It’s been 18 months, 65,268 hamburgers, 20,135 milkshakes, 34,519 orders of French fries, and 7,241 take-out orders since Hammy’s Burgers opened.
And in those months since July 2014, the regular cheeseburgers and the chocolate shakes have been the most popular items.
That’s according to Kendra Vita, a member of the Hammy’s team of about 10 employees. The 1950s-style retro diner in Pleasant Beach Village has made it through it’s first year and, unlike 98 percent of restaurants that go under in that time, Hammy’s is gaining in popularity.
“It’s the consistency in the food we serve and our great customer service that’s made the difference,” Vita said. “We really work as a team here and about half of us have been here since the beginning.”
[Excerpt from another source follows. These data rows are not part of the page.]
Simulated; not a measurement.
{"formula": "NaSc(SeO3)2", "space_group": "Pnma", "property": "an insulator's band gap by Slater's half-occupation idea, a semilocal stand-in for GW", "method": {"name": "the DFT-1/2 method, starting from the crystal as relaxed in r²SCAN", "program": "VASP 6.6.1; Quantum ESPRESSO 7.5 for the free atoms' tabulated potentials", "run_in": "PBEsol-1/2", "in_general": "Ferreira, Marques and Teles's method (2008) adds to PBEsol the change in an atom's potential on losing half an electron, cut off to give the widest gap. It is self-consistent, without spin–orbit coupling. Against Tran and Blaha's measured gaps (2017), ours average 0.3 eV too wide for 32 semiconductors (at worst 1.0), and too narrow for five wide-gap oxides (0.5), seven wide-gap halides (1.0), and copper(I) oxide and halides (0.9). Quantum ESPRESSO's atomic code gives that change in the potential, and VASP the levels. Our own scripts trim the change, add it to the PAW data, choose the shells and radii, and find the band edges.", "caveats": ["Its base functional and its rule for d shells were kept here partly because the alternatives overshot measured gaps further, and this crystal may have been among those compared."]}, "structure": {"cell": {"a": 12.793, "b": 5.497, "c": 8.149}, "sites": [["Na", "4c", 0.1073, 0.25, 0.0129], ["Sc", "4c", 0.4008, 0.25, 0.2008], ["Se", "4c", 0.2081, 0.25, 0.4952], ["Se", "4c", 0.4293, 0.25, 0.7826], ["O", "4c", 0.336, 0.25, 0.4383], ["O", "4c", 0.476, 0.25, 0.9766], ["O", "8d", 0.0037, 0.5131, 0.1974], ["O", "8d", 0.2102, 0.0079, 0.625]], "relaxed_in": "r²SCAN", "starting_structure": "a measured one from the Crystallography Open Database"}, "values": {"band_gap_in_PBEsol-1/2_in_eV": 5.23, "excess_of_the_least_direct_gap_over_the_band_gap_in_PBEsol-1/2_in_eV": 0}, "notes_on_the_results": {"notes": ["Band gap in PBEsol-1/2, by VASP, on the structure that r²SCAN gave: 5.23 eV, direct, at a point near k = (0, 0.11, 0). Here k is in the reciprocal axes of the conventional cell.", "In plain PBEsol, the valence top's projection on the atoms' orbitals is 76% O p and 14% Se p. Half an electron was taken from O 2p.", "The radius was scanned on a coarser k-mesh, where plain PBEsol gives a gap of 3.84 eV. With O 2p's potential cut off at 1.24, 1.45 and 1.70 Å, the gap is 5.16, 5.25 and 4.98 eV, so 1.39 Å was taken, at the peak of a curve through those.", "With the correction, Se 4p holds 18% of the top on that mesh, short of the quarter from which a shell is corrected. Correcting it too, with a quarter of an electron from each bonded shell, would give 4.58 eV there, in place of 5.25. With the correction, Se 4s holds 13% of the top on that mesh, short of the quarter from which a shell is corrected. Correcting it too would give 5.39 eV there, in place of 5.25. That threshold is only a convention, and a like crystal may fall on its other side.", "With the correction, the projection is 68% O p, 18% Se p and 13% Se s at the valence top, and 38% Se p, 29% O p, 12% Sc d and 12% Se d at the conduction bottom.", "Band gap in r²SCAN itself, by our DFT code in the ground state: 4.32 eV, indirect, from Γ to the zone-boundary point k = (0, 0, 0.5)."]}, "run_times": {"this_calculation": ["VASP, PBEsol-1/2 ground state and band-edge search, with the coarser runs that choose the correction (40 atoms, 24 k-points): 29 min on 16 vCPUs (AMD EPYC)."]}}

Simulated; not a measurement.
{"formula": "ScTi2Se4", "space_group": "C2/m", "property": "altermagnetism and spin splitting", "method": {"name": "r²SCAN", "program": "dft", "known_error": "Its classing of a given order agreed with a second analysis for all 137 antiferromagnets in our tests, so it is as sure as the calculated order and structure."}, "notes": ["The remaining notes are on the crystal's structure and ground state.", "Without a U, r²SCAN can turn an insulating sulfide or selenide with moments into a metal, as r²SCAN did GaV₄S₈ in our tests, though most such metals had no gap in HSE06 either.", "r²SCAN can give a metal moments that are too large, or that the real one lacks, and can choose the wrong order."], "values": {"is_altermagnet": false, "largest_spin_moment_within_a_sphere_μB": 0.99}, "structure": {"cell": {"a": 13.939, "b": 3.698, "c": 6.466, "beta": 115.81}, "sites": [["Sc", "2a", 0, 0, 0], ["Ti", "4i", 0.2561, 0, 0.2948], ["Se", "4i", 0.1184, 0, 0.4578], ["Se", "4i", 0.3617, 0, 0.0204]], "relaxed_in": "r²SCAN", "starting_structure": "a calculated one from the Alexandria database"}, "ground_state": {"method": "r²SCAN", "program": "dft", "energy_above_hull_meV_per_atom": 18, "magnetic_order": "antiferromagnetic"}, "notes_on_the_results": {"notes": ["In the calculated order, spins are parallel out to 3.70 Å, and opposed in all of the Ti–Ti pairs at 4.17 Å. The real crystal's pattern can be another.", "It isn't an altermagnet, since a translation takes one spin's atoms to the other's, which makes the two spins' bands the same at every k-point. None of the orders that were searched is one."]}}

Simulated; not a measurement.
{"formula": "MoRu4Al3", "space_group": "P4/mmm", "property": "orbital make-up of the electronic states", "method": {"name": "r²SCAN, with Löwdin's projections of the states", "program": "our DFT code", "known_error": "In our tests on 61 crystals, our DFT code and VASP agreed within 0.05 eV on a centre and 1 point on a share nine times in ten, but another choice of orbitals often changes a share by 10 to 60% of itself, and typically moves a centre by 0.1 eV, or by 0.3 for an early metal's d and 0.7 for a metal's p."}, "notes": ["Our DFT code projects the states on free atoms' orbitals, made orthogonal by Löwdin's method, and our own script averages over energy, so counts and shares are approximate.", "A shell's centre is the mean energy of the middle 80% of its filled states, over all its element's atoms, and its marks are the means around their 10% and 90% points. Its count includes its share of the bonds, so a formally empty shell has one too.", "Energies are from the Fermi level, and states are counted down to −12 eV, or −17 for Mo 4d and Al 3p. A shell may have gaps between its marks, so its centre is a mean and needn't be a level. Weight in a distant band can pull a mark far out, and the centre too.", "Densities of states are of both spins, and are converged to about 5%, except beside narrow peaks and in dips. Those at the Fermi level are averaged over about 0.1 eV, so beside a steep edge they take in its tail.", "The rest of the states lies in shells that aren't named, such as most elements' outer s, or in no orbital, as between the atoms. Most metals' empty p shells aren't projected on, so their neighbours' counts and shares take in part of that weight."], "structure": {"cell": {"a": 4.255, "c": 6.025}, "sites": [["Mo", "1a", 0, 0, 0], ["Ru", "4i", 0, 0.5, 0.2513], ["Al", "1b", 0, 0, 0.5], ["Al", "1c", 0.5, 0.5, 0], ["Al", "1d", 0.5, 0.5, 0.5]], "relaxed_in": "r²SCAN", "starting_structure": "a calculated one from the Alexandria database"}, "values": {"filled_shells": {"Mo 4d": {"electrons_per_atom": 4.9, "centre_eV": -3.67, "lower_mark_eV": -5.6, "upper_mark_eV": -1.5}, "Ru 4d": {"electrons_per_atom": 7.5, "centre_eV": -2.52, "lower_mark_eV": -5.0, "upper_mark_eV": -0.7}, "Al 3p": {"electrons_per_atom": 2.0, "centre_eV": -3.75, "lower_mark_eV": -6.8, "upper_mark_eV": -1.2}}, "states_at_the_fermi_level_per_eV_per_atom": 0.32, "mean_states_per_eV_per_atom_in_ranges_from_the_fermi_level": {"−1.5 to 0 eV": 0.96, "−0.3 to 0 eV": 0.48, "0 to 0.3 eV": 0.24, "0 to 1.5 eV": 0.51}, "shares_at_the_fermi_level_percent": {"Ru 4d": 63, "Mo 4d": 15, "Al 3p": 11, "the rest": 11}, "states_at_the_fermi_level_per_eV_per_atom_of_its_element": {"Mo 4d": 0.39, "Ru 4d": 0.41, "Al 3p": 0.097}}, "ground_state": {"method": "r²SCAN", "program": "our DFT code", "energy_above_hull_meV_per_atom": 0, "magnetic_order": "none"}, "notes_on_the_results": {"notes": ["Within 1.5 eV of the Fermi level the density of states, per eV and atom and averaged over about 0.1 eV, is highest (1.85) at +1.40 eV. Within 1.5 eV of the Fermi level it is lowest (0.18) at +0.60 eV."]}, "run_times": {"this_property": ["Our DFT code, r²SCAN single point with density of states (8 atoms, 384 k-points, 2,816-point k-mesh for the density of states): 10 s on 16 vCPUs (AMD EPYC)."]}}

The restaurant is owned by John Jacobi, the developer of Pleasant Beach Village. The village is a mixture of retail space, apartments, restaurants, boutique lodging, and, of course, the great hamburger joint.
“The idea all along was to provide a place where people — including families with children — could get an inexpensive meal,” said Vita. “They can do that at Hammy’s. And we hope to always offer a burger under $5.”
There are 11 different burgers on the menu, including a Hawaiian burger with a pineapple slice, a bacon cheeseburger and a barbecue burger. There’s the option of veggie burgers and chicken sandwiches, a grilled cheese sandwich, a BLT or a hot dog. Couple any of those with French fries, tater tots or onion rings, and throw in a homemade milkshake made with fresh in-season fruit and it’s a meal.
“We serve certified Angus beef, local to the Pacific Northwest, and we use all local vegetables and fruit — lettuce, onions, tomatoes,” Vita said. “Our milkshakes are made with fresh in-season fruit, like peach shakes in the summer when peaches are in season. Otherwise, it’s local fruit that’s been frozen.”
Burgers range from the Basic at $4.75, a quarter-pound patty with lettuce, tomato, onion and pickle, to the BBQ Burger at $7.85, which is a quarter-pound patty with Jack Daniels sauce and caramelized onions on a Kaiser bun. There’s the option of a gluten-free bun on any sandwich. Sides are $2.95 to $3.95 and shakes are $4.50. There’s fountain drinks, coffee and milk, also.
Hammy’s also makes its own special sauce that can go on burgers, chicken, or be used as a dip for fries. Don’t ask what’s in it — because that’s a family recipe — but imagine Thousand Island dressing mixed with tartar sauce and mayo with a smoky flavor.
The burger joint, decorated in black-and-white checkerboard tiles, has a throw-back feel, with a 1920s Seeburg jukebox and a coin-operated basketball game that only takes nickels and dimes, just like in the “Happy Days” era. There’s an authentic Coca-Cola logo vinyl booth, old-style wood booths and swivel bar stools at the counter.
Some of the photographs on the wall came from the Bainbridge Island Historical Museum, revealing Winslow baseball teams in their early days and a shot of the 1955 Bainbridge Island Spartans basketball team. An entire wall of the restaurant is windows and allow patrons to watch the happenings along Pleasant Beach Drive.
The busiest times for the place are Thursday, Fridays and Saturdays, and after the nearby movie theater lets out.
“Summers are always great,” Vita said. “We’re busy all the time then. Sunny days bring people out, too.”
She’s found that many of their customers are people who work nearby, or those who come to shop at Lynwood. There are groups of mothers who come to eat and talk with each other, while their children play at kid-sized tables or use the chalkboards available to them. There are also videos for the kids to watch.
“We really want this place to be casual, family dining,” Vita said. “With some of the kids, in the past 18 months, we’ve watched them grow up and go from chicken strips to hamburgers.”
And, she added, some of their customers are predictable, repeat business.
“We have regulars that come on the same day of the week, the same time each time, and order the same thing,” she said.
Because Hammy’s is owned by Jacobi, who also owns the Manor House Restaurant, the Marketplace and the Beach House bar, professional restaurant management practices are shared among the places.
As for the name, Hammy’s….
“It’s the nickname that John’s grandchildren call him,” Vita said.